January, however, brought a new wave of optimism at the Emirates. The transfer window was widely considered to be a successful one as Pierre-Emerick Aubameyang was captured from Borussia Dortmund after a prolonged fight for his signature, while Henrikh Mkhitaryan was added from Manchester United in place of the departing Alexis.

These additions may have brought a sense of electricity to the club’s fans, yet they are signings that failed to address the long-term defensive issues faced by the team and indeed seemed to point to a new short-term approach for a team that has for so long been renowned at rearing players.

Aubameyang and Mkhitaryan, who will both be 29 by the time next season begins, are players designing to bring success in the immediate future. Along with Mesut Ozil, who recently signed a new deal, they are not the building blocks for the long term, but players who will be relied on to bring success in the next 18 months – coincidentally the length of time Wenger has left on his deal.

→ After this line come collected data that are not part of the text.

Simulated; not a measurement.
{"formula": "CuWO4", "space_group": "P-1", "property": "the elastic constants, and the bulk, shear and Young's moduli", "method": {"name": "small strains, starting from the crystal as relaxed in MS2", "program": "VASP 6.6.1", "run_in": "MS2", "as_run": ["VASP strained the relaxed crystal, in MS2."], "by_quantity": ["bulk modulus: MS2, Hill's mean"], "in_general": "The cell is strained slightly along each independent direction, its atoms are relaxed, and the elastic constants are read from the stresses, in the ground state's own method and magnetic order. The moduli are Hill's means for a dense polycrystal at 0 K. They say how a perfect crystal gives at first, and nothing of when it yields or breaks. Our DFT code, VASP or ABINIT gives the forces and stresses, and our own scripts fit the constants to them. Outside our DFT code they also relax the atoms, and they correct VASP's stress for its cutoff."}, "notes": ["VASP strained the relaxed crystal, in MS2."], "caution": "Some of these results are doubtful; see the notes after them.", "structure": {"cell": {"a": 4.733, "b": 4.871, "c": 5.894, "alpha": 87.71, "beta": 81.86, "gamma": 86.85}, "sites": [["Cu", "2i", 0.0055, 0.2491, 0.3439], ["W", "2i", 0.4805, 0.2544, 0.8297], ["O", "2i", 0.2328, 0.9038, 0.3802], ["O", "2i", 0.2519, 0.4294, 0.6509], ["O", "2i", 0.284, 0.9474, 0.9126], ["O", "2i", 0.2857, 0.4299, 0.1202]], "relaxed_in": "MS2", "starting_structure": "a measured one from the Crystallography Open Database"}, "values": {"bulk_modulus_in_GPa": 108, "shear_modulus_in_GPa": 54, "Young's_modulus_in_GPa": 139}, "notes_on_the_results": {"notes": ["Elastic constants in GPa (atoms relaxed under strains of about 1%, x along a and y in the plane of a and b): C₁₁ = 180, C₁₂ = 106, C₁₃ = 101, C₂₂ = 287, C₂₃ = 107, C₃₃ = 187, C₄₄ = 75.1, C₅₅ = 54.7, C₆₆ = 74.0, C₁₄ = −8.0, C₁₅ = −54.6, C₁₆ = −39.3, C₂₄ = −22.8, C₂₅ = −20.7, C₂₆ = −59.5, C₃₄ = −30.9, C₃₅ = −51.7, C₃₆ = −11.1, C₄₅ = 5.7, C₄₆ = −0.4, C₅₆ = −4.7.", "A polycrystal, by Hill's mean: bulk modulus 108 GPa, shear modulus 53.9 GPa, Young's modulus 139 GPa, Poisson's ratio 0.29. The crystal is so anisotropic that the mean is only a rough guide, since Reuss's and Voigt's bounds put the bulk modulus between 73.0 and 143 GPa and the shear modulus between 44.4 and 63.4 GPa."]}, "run_times": {"this_calculation": ["The learned potential PET-OMat, finite-difference Hessian to precondition DFT's relaxation, 13 runs (24 atoms): 12 to 16 s each on 4 vCPUs (AMD EPYC), summing to 3.1 min.", "VASP, MS2 relaxation in a fixed cell for the elastic constants, 13 runs (24 atoms, 72 k-points, spin-polarised): from 18 min (3 steps) to 5.1 h (4 steps) on 32 vCPUs, summing to 12 h.", "Together these used 371 vCPU-hours."]}}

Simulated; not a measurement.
{"formula": "Mg4Au3Zn", "space_group": "P4/mmm", "property": "orbital make-up of the electronic states", "method": {"name": "r²SCAN, with Löwdin's projections of the states", "program": "our DFT code", "known_error": "In our tests on 61 crystals, our DFT code and VASP agreed within 0.05 eV on a centre and 1 point on a share nine times in ten, but another choice of orbitals often changes a share by 10 to 60% of itself, and typically moves a centre by 0.1 eV, or by 0.3 for an early metal's d and 0.7 for a metal's p."}, "notes": ["Our DFT code projects the states on free atoms' orbitals, made orthogonal by Löwdin's method, and our own script averages over energy, so counts and shares are approximate.", "A shell's centre is the mean energy of the middle 80% of its filled states, over all its element's atoms, and its marks are the means around their 10% and 90% points. Its count includes its share of the bonds, so a formally empty shell has one too.", "In our tests against measurement (in arXiv:1505.05245 and arXiv:2007.11150), r²SCAN put the d states of Zn and Cd 1.6 to 3.2 eV too high.", "Energies are from the Fermi level, and states are counted down to −12 eV, or −17 for Zn 3d. A shell may have gaps between its marks, so its centre is a mean and needn't be a level. Weight in a distant band can pull a mark far out, and the centre too.", "Densities of states are of both spins, and are converged to about 5%, except beside narrow peaks and in dips. Those at the Fermi level are averaged over about 0.1 eV, so beside a steep edge they take in its tail.", "These states are calculated without spin–orbit coupling, which would split Au 5d."], "caution": "Some of these results are doubtful; see the notes after them.", "structure": {"cell": {"a": 3.29, "c": 12.876}, "sites": [["Mg", "2g", 0, 0, 0.1254], ["Mg", "2g", 0, 0, 0.373], ["Au", "1c", 0.5, 0.5, 0], ["Au", "2h", 0.5, 0.5, 0.2529], ["Zn", "1d", 0.5, 0.5, 0.5]], "relaxed_in": "r²SCAN", "starting_structure": "a calculated one from the Alexandria database"}, "values": {"filled_shells": {"Au 5d": {"electrons_per_atom": 9.8, "centre_eV": -5.13, "lower_mark_eV": -6.1, "upper_mark_eV": -4.0}, "Zn 3d": {"electrons_per_atom": 10.0, "centre_eV": -7.73, "lower_mark_eV": -7.9, "upper_mark_eV": -7.5}}, "states_at_the_fermi_level_per_eV_per_atom": 0.29, "mean_states_per_eV_per_atom_in_ranges_from_the_fermi_level": {"−1.5 to 0 eV": 0.27, "−0.3 to 0 eV": 0.27, "0 to 0.3 eV": 0.28, "0 to 1.5 eV": 0.27}, "shares_at_the_fermi_level_percent": {"Au 5d": 6, "the rest": 94}, "states_at_the_fermi_level_per_eV_per_atom_of_its_element": {"Au 5d": 0.045, "Zn 3d": 0.004}}, "ground_state": {"method": "r²SCAN", "program": "our DFT code", "energy_above_hull_meV_per_atom": 29, "magnetic_order": "none"}, "notes_on_the_results": {"notes": ["Within 1.5 eV of the Fermi level the density of states, per eV and atom and averaged over about 0.1 eV, is highest (0.30) at the lower end of that range. Within 1.5 eV of the Fermi level it is lowest (0.23) at +1.25 eV.", "The rest of the states lies in shells that aren't named, such as most elements' outer s, or in no orbital, as between the atoms. At the Fermi level it is so large that the named shells are a poor description. Most metals' empty p shells aren't projected on, so their neighbours' counts and shares take in part of that weight."]}, "run_times": {"this_property": ["Our DFT code, r²SCAN single point with density of states (8 atoms, 363 k-points, 2,000-point k-mesh for the density of states): 9 s on 16 vCPUs (AMD EPYC)."]}}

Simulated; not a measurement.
{"formula": "ZrVP", "space_group": "Pnma", "property": "surface energy and work function", "of": {"face": "(0 0 1)", "termination": "Zr, with P at 0.26 Å beneath it as cut"}, "method": {"name": "r²SCAN on a slab", "program": "dft", "known_error": "In our r²SCAN tests, work functions were 0.2 eV too low on average and up to 0.7 (37 faces of 16 crystals), and five elements' mean surface energies within 21% of measurement; compounds' are untested."}, "notes": ["The surface stress is rough: in our test on one face of a metal, it went from 0.8 to 1.9 N/m with the mesh and the thickness.", "The cut breaks 25.9 Zr–V (3.00 to 3.12 Å), 17.2 Zr–P (2.67 Å), 8.6 V–P (2.57 Å) and 8.6 Zr–Zr (3.54 Å) bonds per nm², for the two new faces together.", "The slab is bare and stoichiometric. A learned potential (PET-OMat) chose its cut and starting positions, from which r²SCAN relaxed it. A reconstruction may have been missed, and no other thickness was tried."], "structure": {"cell": {"a": 6.612, "b": 3.51, "c": 7.9}, "sites": [["Zr", "4c", 0.0407, 0.25, 0.1691], ["V", "4c", 0.1283, 0.25, 0.5571], ["P", "4c", 0.2612, 0.25, 0.8634]], "relaxed_in": "r²SCAN", "starting_structure": "a calculated one from the Materials Project", "slab": {"atoms": 24, "thickness_A": 15.8, "surface_cell": {"a": 3.51, "b": 6.61, "gamma": 90.0}}}, "values": {"surface_energy_J_per_m2": 2.39, "work_function_eV": 3.8, "tensile_surface_stress_averaged_over_directions_N_per_m": 2.4, "outer_atoms_move_out_from_slab_middle_A": {"Zr": -0.09}}, "ground_state": {"method": "r²SCAN", "program": "dft", "energy_above_hull_meV_per_atom": 0, "magnetic_order": "none"}, "run_times": {"this_property": ["The learned potential PET-OMat, first guess at the structure, which DFT may not use (12 atoms): 12 s on 4 vCPUs (AMD EPYC).", "The learned potential PET-OMat, screening and relaxations of candidate slabs, 3 runs (at most 112 atoms): from 41 s (1 face) to 2.9 min (14 faces) on 16 vCPUs (AMD EPYC), summing to 4.3 min.", "r²SCAN relaxation in a fixed cell, 4 runs (cell with vacuum): from 27 s (24 atoms, 55 k-points, 5 steps) to 65 s (60 atoms, 20 k-points, 5 steps) on 16 vCPUs (AMD EPYC), summing to 2.7 min.", "r²SCAN single point, 7 runs: from 16 s (12 atoms, 1,120 k-points) to 63 s (60 atoms, 42 k-points, cell with vacuum) on 16 vCPUs (AMD EPYC), summing to 3.5 min.", "Together these used 2.8 vCPU-hours.", "These runs were for 4 cuts of its faces together."]}}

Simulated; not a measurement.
{"formula": "PdThTe2", "space_group": "P3m1", "property": "electric field gradients and quadrupole couplings", "method": {"name": "r²SCAN+rVV10", "program": "dft", "known_error": "In our tests on 74 crystals, 83 quadrupole couplings of various elements lay typically 10% from the measured ones, and within 25% four times in five, though small ones can be far off."}, "notes": ["The gradients are for atoms at rest. Vzz is the tensor's principal value of largest size. A coupling is the size of eQVzz/h, for the isotope's tabulated quadrupole moment Q (Stone, IAEA, INDC(NDS)-0833, 2021). A site's number counts its element's sites in the structure's order.", "Spin–orbit coupling is left out, which can move the gradients at and beside Th and Te. In our tests it moved some heavy elements' by next to nothing, and Bi's in Bi₂Se₃ by over half.", "We haven't compared a gradient at Th with measurement, so the known error doesn't cover it.", "The remaining notes are on the crystal's structure and ground state.", "Without spin–orbit coupling, a narrow gap in r²SCAN+rVV10 of a compound of Sb, Te, Hg or Tl can be too wide as well as too narrow."], "structure": {"cell": {"a": 4.629, "c": 6.963}, "sites": [["Pd", "1a", 0, 0, 0], ["Th", "1b", "1/3", "2/3", 0.1722], ["Te", "1a", 0, 0, 0.4145], ["Te", "1c", "2/3", "1/3", 0.8762]], "relaxed_in": "r²SCAN+rVV10", "starting_structure": "a calculated one from the Alexandria database"}, "values": {"sites": {"Pd": {"Vzz_1e21_V_per_m2": null}, "Th": {"Vzz_1e21_V_per_m2": 14.9, "asymmetry": 0.0, "Vzz_axis": "along c", "isotope": "229Th", "quadrupole_coupling_size_MHz": 1119, "highest_NQR_line_MHz": 336}, "Te1": {"Vzz_1e21_V_per_m2": 23.7, "asymmetry": 0.0}, "Te2": {"Vzz_1e21_V_per_m2": -23.6, "asymmetry": 0.0}}}, "ground_state": {"method": "r²SCAN+rVV10", "program": "dft", "energy_above_hull_meV_per_atom": 45, "magnetic_order": "none"}, "notes_on_the_results": {"notes": ["In 10²¹ V/m², Vzz comes out as −3.6 (asymmetry 0.00) at Pd. That isn't given as a value, since it's what is left of large parts that cancel, on which our codes have disagreed.", "The remaining notes are on the crystal's structure and ground state.", "The crystal's relaxation began in space group Cm with 4 atoms in the primitive cell, and ended within 0.03 Å of the higher symmetry of space group P3m1."]}, "run_times": {"this_property": ["r²SCAN+rVV10 single point with electric field gradients (4 atoms, 320 k-points): 39 s on 4 vCPUs (Intel Xeon)."]}}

Club legend Bob Wilson said of the manager’s approach in 2004 at the peak of the club’s powers: “The Arsene brand of football is based on five things: power, pace, skill, technique and, in capital letters, YOUTH.”

Wenger’s departure from his essential mantra may be seen as a step in the right direction by some, but by others as the hallmarks of a final hail Mary before his time in the dugout is finally up.

Tottenham Hotspur v Arsenal - Premier League
Mkhitaryan arrived from Manchester United as part of the Sanchez deal

Certainly, the manner in which Arsenal have been allowed to degrade slowly but surely over the past decade suggests that they will need either several years or a colossal investment to reinvent themselves as regular trophy winners. Wenger is unlikely to be the recipient of either of these things.

Nevertheless, while he does not have a team capable of producing the consistency to win a league title, largely due to a flaky defence and Ozil’s inconsistency, any of the ‘Big Six’ Premier League sides possess an abundance of world-class talent capable of beating any side on their day. Their cup record over the last five years stands as testimony to that fact.

Wenger, no doubt, remains as hungry for success as ever, even if he is now unsure of the recipe of how to achieve it.

It would be foolish, therefore, to discount the Gunners’ prospects on Sunday, just as it would be wrong to suggest that winning the Europa League is beyond them.

Indeed, just as Manchester United prioritised Europe’s silver medal event towards the end of last season, Wenger may well be forced to do the same in a bid to restore the club to the Champions League status that he believes they deserve.

Arsenal may be a fading force, but they are not yet a faded one, and so Sunday’s clash is not the be all and end all for Wenger, whose opportunities to win trophies may be running out, but are by no means expired.